ASSIGNMENT
List every argument that the query configuration page describes for the CLI command, and mark each one as required or optional.

DOCUMENT SECTION
________________

Query Configuration

The query configuration file maps model names to ChromaDB collection names, enabling efficient multi-collection queries.

Generating Query Config

CLI Command

idxr vectorize generate-query-config \
  --partition-out-dir build/vector \
  --output query_config.json \
  --model path/to/model_registry.yaml \
  --collection-prefix my-index

Arguments:

  • --partition-out-dir (required): Directory containing partition subdirectories with resume state files
  • --output (required): Path to write query config JSON file
  • --model (required): Python module path to model registry (e.g., my_package.registry:MODEL_REGISTRY)
  • --collection-prefix (optional): Prefix to add to collection names

Python API

from indexer.vectorize_lib import generate_query_config
from pathlib import Path

config = generate_query_config(
    partition_out_dir=Path("build/vector"),
    output_path=Path("query_config.json"),
    collection_prefix="ecc-prod",
)

Config File Structure

Full Example

{
  "metadata": {
    "generated_at": "2025-10-31T10:00:00.123456",
    "total_models": 3,
    "total_collections": 5,
    "collection_prefix": "ecc-prod"

________________

INFORMATION PROVIDED
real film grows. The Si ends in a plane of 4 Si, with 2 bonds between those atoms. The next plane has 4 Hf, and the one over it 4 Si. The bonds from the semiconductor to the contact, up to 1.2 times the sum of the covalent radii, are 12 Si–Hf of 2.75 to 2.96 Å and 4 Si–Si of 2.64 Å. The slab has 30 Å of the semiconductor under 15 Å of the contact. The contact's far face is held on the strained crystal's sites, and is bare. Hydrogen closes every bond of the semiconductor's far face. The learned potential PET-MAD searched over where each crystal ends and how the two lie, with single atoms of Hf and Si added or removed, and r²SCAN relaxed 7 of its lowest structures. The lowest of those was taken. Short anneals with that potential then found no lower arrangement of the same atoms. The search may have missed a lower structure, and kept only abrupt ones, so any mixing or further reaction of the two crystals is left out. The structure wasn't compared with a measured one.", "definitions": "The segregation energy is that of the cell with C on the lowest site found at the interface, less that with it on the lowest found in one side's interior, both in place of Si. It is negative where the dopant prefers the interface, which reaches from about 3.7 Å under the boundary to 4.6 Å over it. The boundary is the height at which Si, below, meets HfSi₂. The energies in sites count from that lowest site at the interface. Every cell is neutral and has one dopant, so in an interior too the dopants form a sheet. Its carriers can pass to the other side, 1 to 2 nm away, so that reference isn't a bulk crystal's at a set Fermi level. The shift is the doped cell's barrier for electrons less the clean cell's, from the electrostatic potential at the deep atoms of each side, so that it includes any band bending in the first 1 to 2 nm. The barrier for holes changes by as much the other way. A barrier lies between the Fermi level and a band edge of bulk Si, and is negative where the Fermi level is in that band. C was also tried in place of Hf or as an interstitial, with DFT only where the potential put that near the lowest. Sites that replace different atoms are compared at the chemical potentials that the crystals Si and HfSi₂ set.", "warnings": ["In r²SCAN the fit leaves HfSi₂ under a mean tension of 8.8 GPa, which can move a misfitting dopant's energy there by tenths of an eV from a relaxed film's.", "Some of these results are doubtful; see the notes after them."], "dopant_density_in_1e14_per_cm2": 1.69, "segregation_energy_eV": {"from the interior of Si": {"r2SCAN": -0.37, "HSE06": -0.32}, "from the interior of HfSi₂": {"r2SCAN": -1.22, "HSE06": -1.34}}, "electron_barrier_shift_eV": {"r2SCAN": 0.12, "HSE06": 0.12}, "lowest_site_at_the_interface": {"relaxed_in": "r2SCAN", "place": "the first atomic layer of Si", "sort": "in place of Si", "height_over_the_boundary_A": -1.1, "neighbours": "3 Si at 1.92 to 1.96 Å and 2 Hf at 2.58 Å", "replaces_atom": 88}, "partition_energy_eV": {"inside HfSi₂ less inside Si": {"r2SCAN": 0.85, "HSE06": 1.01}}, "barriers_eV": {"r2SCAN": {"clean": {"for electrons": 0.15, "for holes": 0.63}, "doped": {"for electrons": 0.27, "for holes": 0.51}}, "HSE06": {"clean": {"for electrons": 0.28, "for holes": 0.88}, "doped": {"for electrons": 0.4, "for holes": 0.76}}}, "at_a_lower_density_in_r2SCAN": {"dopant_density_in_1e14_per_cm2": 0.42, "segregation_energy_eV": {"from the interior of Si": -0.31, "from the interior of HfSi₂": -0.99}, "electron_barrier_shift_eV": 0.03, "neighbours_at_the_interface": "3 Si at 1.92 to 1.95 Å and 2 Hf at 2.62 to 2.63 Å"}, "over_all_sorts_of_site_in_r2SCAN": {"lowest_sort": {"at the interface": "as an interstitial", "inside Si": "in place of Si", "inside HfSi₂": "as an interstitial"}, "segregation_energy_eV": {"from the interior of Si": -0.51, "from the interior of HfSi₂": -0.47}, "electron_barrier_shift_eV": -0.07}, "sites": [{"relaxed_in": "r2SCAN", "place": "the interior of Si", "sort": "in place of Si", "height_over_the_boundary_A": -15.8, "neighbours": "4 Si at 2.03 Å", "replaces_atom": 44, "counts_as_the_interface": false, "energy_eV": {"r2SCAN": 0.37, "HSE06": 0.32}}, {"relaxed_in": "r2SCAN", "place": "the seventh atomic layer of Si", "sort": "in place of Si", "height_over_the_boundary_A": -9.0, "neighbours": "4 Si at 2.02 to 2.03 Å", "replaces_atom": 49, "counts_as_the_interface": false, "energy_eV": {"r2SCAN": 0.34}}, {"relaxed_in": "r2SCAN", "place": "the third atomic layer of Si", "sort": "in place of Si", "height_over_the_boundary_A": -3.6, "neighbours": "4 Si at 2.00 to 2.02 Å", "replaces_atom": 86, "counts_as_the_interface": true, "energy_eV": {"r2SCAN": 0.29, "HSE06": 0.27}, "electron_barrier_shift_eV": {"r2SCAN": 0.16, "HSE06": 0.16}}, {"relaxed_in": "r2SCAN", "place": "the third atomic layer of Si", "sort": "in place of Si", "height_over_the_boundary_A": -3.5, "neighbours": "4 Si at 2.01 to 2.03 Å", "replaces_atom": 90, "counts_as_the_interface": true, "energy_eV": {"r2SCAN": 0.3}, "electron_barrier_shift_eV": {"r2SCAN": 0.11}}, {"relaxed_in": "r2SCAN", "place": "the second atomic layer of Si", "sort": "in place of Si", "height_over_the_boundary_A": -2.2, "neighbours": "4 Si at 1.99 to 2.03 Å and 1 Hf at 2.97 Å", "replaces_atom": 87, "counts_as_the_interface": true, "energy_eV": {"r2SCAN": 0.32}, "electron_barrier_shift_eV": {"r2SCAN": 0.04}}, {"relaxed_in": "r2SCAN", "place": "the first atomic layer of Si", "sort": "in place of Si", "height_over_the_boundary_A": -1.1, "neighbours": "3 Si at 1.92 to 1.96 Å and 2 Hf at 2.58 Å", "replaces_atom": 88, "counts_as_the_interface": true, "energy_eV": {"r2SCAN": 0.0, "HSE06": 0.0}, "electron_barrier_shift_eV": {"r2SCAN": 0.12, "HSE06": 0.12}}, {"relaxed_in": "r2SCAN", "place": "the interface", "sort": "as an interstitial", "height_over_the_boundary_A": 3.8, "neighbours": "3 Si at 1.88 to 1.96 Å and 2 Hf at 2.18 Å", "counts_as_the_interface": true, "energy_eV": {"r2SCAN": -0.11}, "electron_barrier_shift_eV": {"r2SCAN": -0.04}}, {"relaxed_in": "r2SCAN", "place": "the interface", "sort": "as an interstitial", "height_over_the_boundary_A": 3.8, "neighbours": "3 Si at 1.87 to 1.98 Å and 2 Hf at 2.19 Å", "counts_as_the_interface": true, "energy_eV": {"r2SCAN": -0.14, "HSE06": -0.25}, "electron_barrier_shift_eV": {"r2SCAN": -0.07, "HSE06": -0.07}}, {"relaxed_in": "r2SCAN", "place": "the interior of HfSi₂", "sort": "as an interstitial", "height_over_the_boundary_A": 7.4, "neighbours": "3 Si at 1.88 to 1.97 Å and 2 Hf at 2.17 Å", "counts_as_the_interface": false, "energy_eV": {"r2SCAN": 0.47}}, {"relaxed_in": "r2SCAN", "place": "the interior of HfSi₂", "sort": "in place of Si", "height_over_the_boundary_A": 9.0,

________________

SOLUTION
The page describes four arguments:

- --partition-out-dir (required)
- --output (required)
- --model (required)
- --collection-prefix (optional)